By now you’ve probably been buried under “Best of 2025” lists.
I’ve always hated those lists. You cannot crown anything “best” when the volume of output is this insane. And this year the firehose was worse than ever.
Rough scale of what dropped in 2025:
• 4 million books
• 3 million music albums
• 1.3 million apps
• 20,000 Steam games
• 12,000 movies
AI slop is part of the spike, but most of this comes from humans taking advantage of a world with fewer gatekeepers and less friction. In the 80s, releasing an album meant studio fees and paying for vinyl or CD runs. Today you record in your bedroom and push it to Spotify.
That’s the point. No one has read every book, heard every album, played every game, or seen every movie. The dataset is too large for any person, critic, or newsroom.
So why is legacy media still pumping out “Best of” lists? To preserve the fiction that they’re still the gatekeepers. It works only for people who still believe in their taste. The illusion weakens every year.

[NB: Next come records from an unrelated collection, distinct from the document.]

{"formula": "Rb2Mg3Mo4O18", "sg": "P321", "case": "at 300 K", "xc": "ML-DFT (r2SCAN)", "lattice contribution to thermal conductivity in the isotopically pure limit [W/(m·K)]": 0.78}
{"formula": "rhombohedral Al3ReO6", "sg": "R-3, rhombohedral", "case": "temperature: 300", "xc": "ML-DFT (r2SCAN)", "average lattice thermal conductivity κ_L at room temperature without isotope scattering (Boltzmann transport equation, r2SCAN) [W/(m·K)]": 11.8}
{"formula": "monoclinic Mg2Ti3O8", "sg": "C2/m, monoclinic", "xc": "ML-DFT (r2SCAN)", "average lattice thermal conductivity κ_L at room temperature without isotope scattering (Boltzmann transport equation, r2SCAN) [W/(m·K)]": 5.1}
{"formula": "rhombohedral Ag3Cu3Cd3Sb4S12", "sg": "R3, rhombohedral", "case": "calculated at 300 K", "xc": "ML-r2SCAN+rVV10", "lattice contribution to thermal conductivity in the isotopically pure limit [W/(m·K)]": 0.76}
{"formula": "orthorhombic Y3AlTe4Se2", "sg": "Cmc21, orthorhombic", "case": "calculated at 300 K", "xc": "ML-r2SCAN+rVV10", "lattice contribution to thermal conductivity in the isotopically pure limit [W/(m·K)]": 1.99}
{"formula": "K2PtCl4", "sg": "P4/mmm", "case": "at 300 K", "xc": "ML-r2SCAN+rVV10", "lattice contribution to thermal conductivity in the isotopically pure limit [W/(m·K)]": 1.08}
{"formula": "hexagonal ZnGa2TiO6", "sg": "P63/m, hexagonal", "xc": "ML-DFT (r2SCAN)", "average lattice thermal conductivity κ_L at room temperature without isotope scattering (Boltzmann transport equation, r2SCAN) [W/(m·K)]": 6.0}
{"formula": "orthorhombic CuScSnS4", "sg": "Imma, orthorhombic", "xc": "ML-r2SCAN+rVV10", "average lattice thermal conductivity κ_L at room temperature without isotope scattering (Boltzmann transport equation, r2SCAN) [W/(m·K)]": 5.0}
{"formula": "orthorhombic Cs3Na2SnP3", "sg": "Cmce, orthorhombic", "case": "calculated at 300 K", "xc": "ML-r2SCAN+rVV10", "lattice contribution to thermal conductivity in the isotopically pure limit [W/(m·K)]": 0.90}
{"formula": "NiSi2O5", "sg": "Pbcn", "case": "at 300 K", "xc": "ML-DFT (r2SCAN)", "lattice contribution to thermal conductivity in the isotopically pure limit [W/(m·K)]": 5.8}
{"formula": "hexagonal BaPdSe3", "sg": "P63cm, hexagonal", "case": "temperature: 300", "xc": "ML-DFT (r2SCAN)", "average lattice thermal conductivity κ_L at room temperature without isotope scattering (Boltzmann transport equation, r2SCAN) [W/(m·K)]": 1.60}
{"formula": "orthorhombic CaZnOSe", "sg": "Pnma, orthorhombic", "case": "calculated at 300 K", "xc": "ML-DFT (r2SCAN)", "lattice contribution to thermal conductivity in the isotopically pure limit [W/(m·K)]": 3.5}
{"formula": "LiLuOSe", "sg": "Pc", "xc": "ML-DFT (r2SCAN)", "average lattice thermal conductivity κ_L at room temperature without isotope scattering (Boltzmann transport equation, r2SCAN) [W/(m·K)]": 5.4}
{"formula": "hexagonal Na2S2", "sg": "P-62m, hexagonal", "case": "calculated at 300 K", "xc": "ML-DFT (r2SCAN)", "lattice contribution to thermal conductivity in the isotopically pure limit [W/(m·K)]": 2.00}
{"formula": "rhombohedral Ba12Zr9Mo2O36", "sg": "R-3m, rhombohedral", "xc": "ML-DFT (r2SCAN)", "average lattice thermal conductivity κ_L at room temperature without isotope scattering (Boltzmann transport equation, r2SCAN) [W/(m·K)]": 2.31}
{"formula": "orthorhombic Ag2InBSe4", "sg": "Cmc21, orthorhombic", "case": "calculated at 300 K", "xc": "ML-DFT (r2SCAN)", "lattice contribution to thermal conductivity in the isotopically pure limit [W/(m·K)]": 0.53}
{"formula": "monoclinic IrAsTe", "sg": "P21/c, monoclinic", "case": "calculated at 300 K", "xc": "ML-DFT (r2SCAN)", "lattice contribution to thermal conductivity in the isotopically pure limit [W/(m·K)]": 24.1}
{"formula": "orthorhombic Dy6Mg3GeS13", "sg": "Pbcn, orthorhombic", "case": "calculated at 300 K", "xc": "ML-DFT (r2SCAN)", "lattice contribution to thermal conductivity in the isotopically pure limit [W/(m·K)]": 1.03}
{"formula": "orthorhombic AlTiNbO6", "sg": "Cmmm, orthorhombic", "case": "calculated at 300 K", "xc": "ML-DFT (r2SCAN)", "lattice contribution to thermal conductivity in the isotopically pure limit [W/(m·K)]": 7.4}
{"formula": "tetragonal Bi15InV16O64", "sg": "I-4m2, tetragonal", "xc": "ML-DFT (r2SCAN)", "average lattice thermal conductivity κ_L at room temperature without isotope scattering (Boltzmann transport equation, r2SCAN) [W/(m·K)]": 0.96}
{"formula": "orthorhombic MgGeAsP", "sg": "I212121, orthorhombic", "case": "calculated at 300 K", "xc": "ML-DFT (r2SCAN)", "lattice contribution to thermal conductivity in the isotopically pure limit [W/(m·K)]": 15.5}
{"formula": "orthorhombic BaYCuS3", "sg": "Cmcm, orthorhombic", "case": "calculated at 300 K", "xc": "ML-r2SCAN+rVV10", "lattice contribution to thermal conductivity in the isotopically pure limit [W/(m·K)]": 2.86}
{"formula": "monoclinic FeInIrS5", "sg": "C2/m, monoclinic", "case": "calculated at 300 K", "xc": "ML-r2SCAN+rVV10", "lattice contribution to thermal conductivity in the isotopically pure limit [W/(m·K)]": 7.0}
{"formula": "monoclinic Tl2SnAs2Se6", "sg": "Pc, monoclinic", "case": "calculated at 300 K", "xc": "ML-r2SCAN+rVV10", "lattice contribution to thermal conductivity in the isotopically pure limit [W/(m·K)]": 0.296}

And I say this as someone who tracks gaming obsessively. I follow this industry closer than most people follow their own blood pressure. Even then, I’d never pretend to know the single best game of 2025. There’s always something excellent I missed.
People should stop hunting for “the best” and let themselves be surprised. Tastemakers can point you to a few things. But finding something on your own and realizing it’s your new favourite? That hits harder than any list ever will.